What factors to consider when choosing a Multi-model DBMS? (OrientDB vs ArangoDB)
Asked Answered
J

1

36

I am looking to dip my hands into the world of Multi-Model DBMS, I have no particular use cases, just want to start learning.

I find that there are two prominent ones - OrientDB vs ArangoDB, but was unable to find any meaningful comparison, unopinionated between them. Can someone shed some light on the difference in features between the two, and any caveats in using one over the other? If I learn one would I be able to easily transition to the other?

(I tagged FoundationDB as well, but it is proprietary and I probably won't consider it)

This question asks for a general comparison between OrientDB vs ArangoDB for someone looking to learn about Multi-model DBMS, and not an opinionated answer about which is better.

Jermyn answered 17/2, 2015 at 2:58 Comment(5)
I'm one of the developers of ArangoDB, therefore I cannot give an unbiased answers. The exception been the last one about "transition". Unfortunately there is no common query language like SQL in the NoSQL world. Gremlin is a move towards a common QL for Graph databases, but IMHO there are still a lot of open issues. With Datastax buying Titan I'm not sure what will happen to Tinkerpop3. Therefore you would need to learn a completely different query language for true multi-model. The traversal are done in Java (Orient) or JavaScript (ArangoDB) - again different language.Hoof
I'm the founder of OrientDB (so it's biased) and I can say that OrientDB is a multi-model DBMS at the engine level, while ArangoDB and FoundationDB just implemented layers on top of it. It's like using Hibernate on top of Oracle thinking that you have a ODBMS. My 0,02.Hulburt
I'm the other founder of ArangoDB and therefore also biased. Luca, I fear you got this one wrong: ArangoDB is designed and built as a multi-model DB from its inception. All three data models together with complete support in the API and query language are implemented in the DB engine as first class citizens and with high-performance C++ code. It is untrue that graphs and key/value are only implemented as layers on top of the document store.Unclog
Hey weinberger, a GraphDB is defined as "index-free adjacency". ArangoDB uses a Hash Index to cross relationship, so it's not "index-free", sorry. It's rather a JOIN. It's like traversing relationships with a RDBMS.Hulburt
Who made up this definition? This is more marketing than anything else. When we perform a traversal, it's not a JOIN. What you wrote it not true. j.mp/1EOt8gkUnclog
P
46

Disclaimer: I would no longer recommend OrientDB, see my comments below.

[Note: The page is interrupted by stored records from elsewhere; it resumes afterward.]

{"formula": "intermetallic Ta5Au3", "sg": "P4/mmm", "xc": "GGA-PBEsol", "bulk modulus B [GPa]": 216}
{"formula": "Cs5HF4", "sg": "C2/m", "xc": "PET-MAD-S 1.6 (machine-learned potential)", "wavenumber of the lowest-lying optical phonon at the Brillouin zone centre (negative if imaginary) [cm⁻¹]": 42.02}
{"formula": "Pb4SSe2Te", "sg": "P2/m", "xc": "r²SCAN", "ΔEf [eV per atom]": -0.61}
{"formula": "CaH2S2", "sg": "P-3m1", "case": "on the lattice of SrH2S2", "xc": "revPBE0", "calculated smallest direct gap [eV]": 5.591}
{"formula": "AlGa4BAs6", "sg": "P3m1", "case": "+2% biaxial strain in the (11-20) plane, other dimensions held", "xc": "vdW-DF2", "E_strained − E_unstrained [meV per atom]": 7.332, "average in-plane stress (tensile positive) [GPa]": 2.328}
{"formula": "WOCl2", "sg": "C2/m", "case": "at 6 GPa", "xc": "HSE", "DOS within ~0.2 eV of EF [states/eV per atom]": 0.174}
{"formula": "Ni12AlSb3", "sg": "P4/mmm", "case": "on the lattice of Ni12AlAs3", "xc": "vdW-DF-C09", "DOS within ~0.4 eV of EF [states/eV per atom]": 0.608}
{"formula": "Mo3SSe5", "sg": "Cm", "xc": "PBEsol+DMFT", "largest screened d-shell local moment in the paramagnetic phase [Bohr magnetons]": 0.078, "largest equal-time local magnetic moment of any d shell [Bohr magnetons]": 1.754}
{"formula": "ordered Hf0.5Zr0.5N", "sg": "P-6m2", "case": "started as P3m1", "xc": "GGA-PBEsol", "atomic volume [Å3/atom]": 11.6}
{"formula": "AgCN", "sg": "R3m", "case": "+1% biaxial strain in the (11-20) plane", "xc": "DFT-LDA", "remark": "doubtful: it relaxed to a cell whose proportions differ from the given one's by over 8%", "hole effective mass (harmonic mean over directions) [m_0]": 1.185, "E_strained − E_unstrained [meV per atom]": 2.573, "average in-plane stress (tensile positive) [GPa]": 2.621}
{"formula": "B3 AlAs", "case": "-1% biaxial strain in the (001) plane", "xc": "AM05", "E_strained − E_unstrained [meV per atom]": 1.623, "average in-plane stress (tensile positive) [GPa]": -1.119}
{"formula": "TiAlN2 (titanium aluminum nitride)", "sg": "R-3m", "xc": "SCAN", "DOS within ~0.2 eV of EF [states/eV per atom]": 0.324, "mean magnitude of the group velocity on the Fermi surface [10⁵ m/s]": 5.066}
{"formula": "BiTlSeTe", "sg": "P-6m2", "xc": "PET-OMat-S (machine-learned potential)", "bulk modulus B [GPa]": 31}
{"formula": "intermetallic FeIr8", "sg": "I4/mmm", "case": "+2% biaxial strain in the (001) plane", "xc": "HSE", "calculated band gap Eg [eV]": 0.00}
{"formula": "In2ScN3", "sg": "P3m1", "xc": "PET-OMat-S (machine-learned potential)", "atomic volume [Å3/atom]": 15.6}
{"formula": "intermetallic In4AgAl3", "sg": "P4/mmm", "xc": "r²SCAN+SOC", "atomic volume [Å3/atom]": 20.9}
{"formula": "PdO2F2", "sg": "P-1", "case": "at 0.5 GPa", "xc": "r²SCAN+D3(BJ)", "atomic volume [Å3/atom]": 12.2}
{"formula": "Sc3Ni2Ag3", "sg": "P-62m", "xc": "DFT-LDA", "calculated band gap Eg [eV]": 0.00}
{"formula": "Mn2GeCl6", "sg": "C2/m", "case": "spins up-up-down-down", "xc": "CAM-B3LYP", "largest on-site spin moment [Bohr magnetons]": 4.528}
{"formula": "C18H10Cl2O2S2", "sg": "P-1", "case": "at 4 GPa", "xc": "rMGGAC", "calculated smallest direct gap [eV]": 1.442, "measured": "C18H10Cl2O2S2 (P-1) at ambient pressure: optical gap 2.08 eV (295 K, optical spectroscopy)"}
{"formula": "MnRhTe (manganese rhodium telluride)", "sg": "F-43m", "xc": "PBEsol+SOC", "DOS within ~0.2 eV of EF [states/eV per atom]": 0.423, "largest on-site spin moment [Bohr magnetons]": 3.725, "magnitude of the largest atomic orbital magnetic moment [Bohr magnetons]": 0.035}
{"formula": "ordered Ba1.5Ca0.5LaN2", "sg": "Pm", "case": "at 3 GPa", "xc": "GGA-PBEsol", "atomic volume [Å3/atom]": 23.0}
{"formula": "GePb3", "sg": "Pmmn", "xc": "r²SCAN", "ΔEf [eV per atom]": 0.21}
{"formula": "intermetallic YZnSn", "sg": "P63/mmc", "case": "-0.5% biaxial strain in the (0001) plane", "xc": "MACE-MPA-0 (machine-learned potential)", "E_strained − E_unstrained [meV per atom]": 0.321, "average in-plane stress (tensile positive) [GPa]": -0.449}
{"formula": "Na2FeC5N6H4O3", "sg": "Pnnm", "xc": "GGA-PBEsol", "effective mass of electrons [m_0]": 9.14}
{"formula": "Ga2CuRh2MnTi2", "sg": "P-4m2", "xc": "GGA-PBEsol", "C33 [GPa]": 266.3, "C44 [GPa]": 110.0, "ν (Hill average)": 0.312, "polycrystalline longitudinal sound velocity [km s⁻¹]": 5.987, "aggregate shear-wave velocity VS [km s⁻¹]": 3.129, "Debye temperature from elastic wave velocities [K]": 440.4}
{"formula": "NaAg2TlSe2 (sodium silver thallium selenide)", "sg": "P-3m1", "xc": "r²SCAN", "calculated smallest direct gap [eV]": 0.255}
{"formula": "C14N2H6SeS", "sg": "P1", "case": "at 3 GPa", "xc": "rVV10", "atomic volume [Å3/atom]": 9.9}
{"formula": "Sr2In6Pb", "sg": "P-3m1", "xc": "HSE", "DOS within ~0.2 eV of EF [states/eV per atom]": 0.403}
{"formula": "BaCr2O5 (barium chromium oxide)", "sg": "Pmmn", "xc": "r²SCAN+rVV10", "calculated smallest direct gap [eV]": 1.008}
{"formula": "Ca3TeO6", "sg": "R-3", "xc": "MACE-MPA-0 (machine-learned potential)", "wavenumber of the lowest-lying optical phonon at the Brillouin zone centre (negative if imaginary) [cm⁻¹]": 142.1}
{"formula": "In5Te6 (indium telluride)", "sg": "C2/m", "case": "-3% biaxial strain in the (010) plane", "xc": "HSE", "atomic volume [Å3/atom]": 29.9}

I can provide a slightly less biased opinion, having used both ArangoDB and OrientDB. It's still biased as I'm the author of OrientDB's node.js driver - oriento but I don't have a vested interest in either company or product, I've just necessarily used OrientDB more.

ArangoDB and OrientDB are both targeting a similar market and have a lot of similarities:

  1. Both are multi-model, you can use them to store documents, graphs and simple key / values.
  2. Both have support for Gremlin, but it's firmly a second class citizen compared to their own preferred query languages.
  3. Both support server-side "stored procedures" in JavaScript. In both systems this comes via a slightly less than idiomatic JavaScript API, although ArangoDB's is a lot better. This is getting fixed in a forthcoming version of OrientDB.
  4. Both offer REST APIs, both aim to be usable as an "API Server" via JavaScript request handlers. This is a lot more practical in ArangoDB than OrientDB.
  5. Both are distributed under a permissive license.
  6. Both are ACID and have transaction support, but in both the transactions are server-side operations - they're more like atomic batches of commands rather than the kinds of transactions you might be used to in a traditional RDBMS.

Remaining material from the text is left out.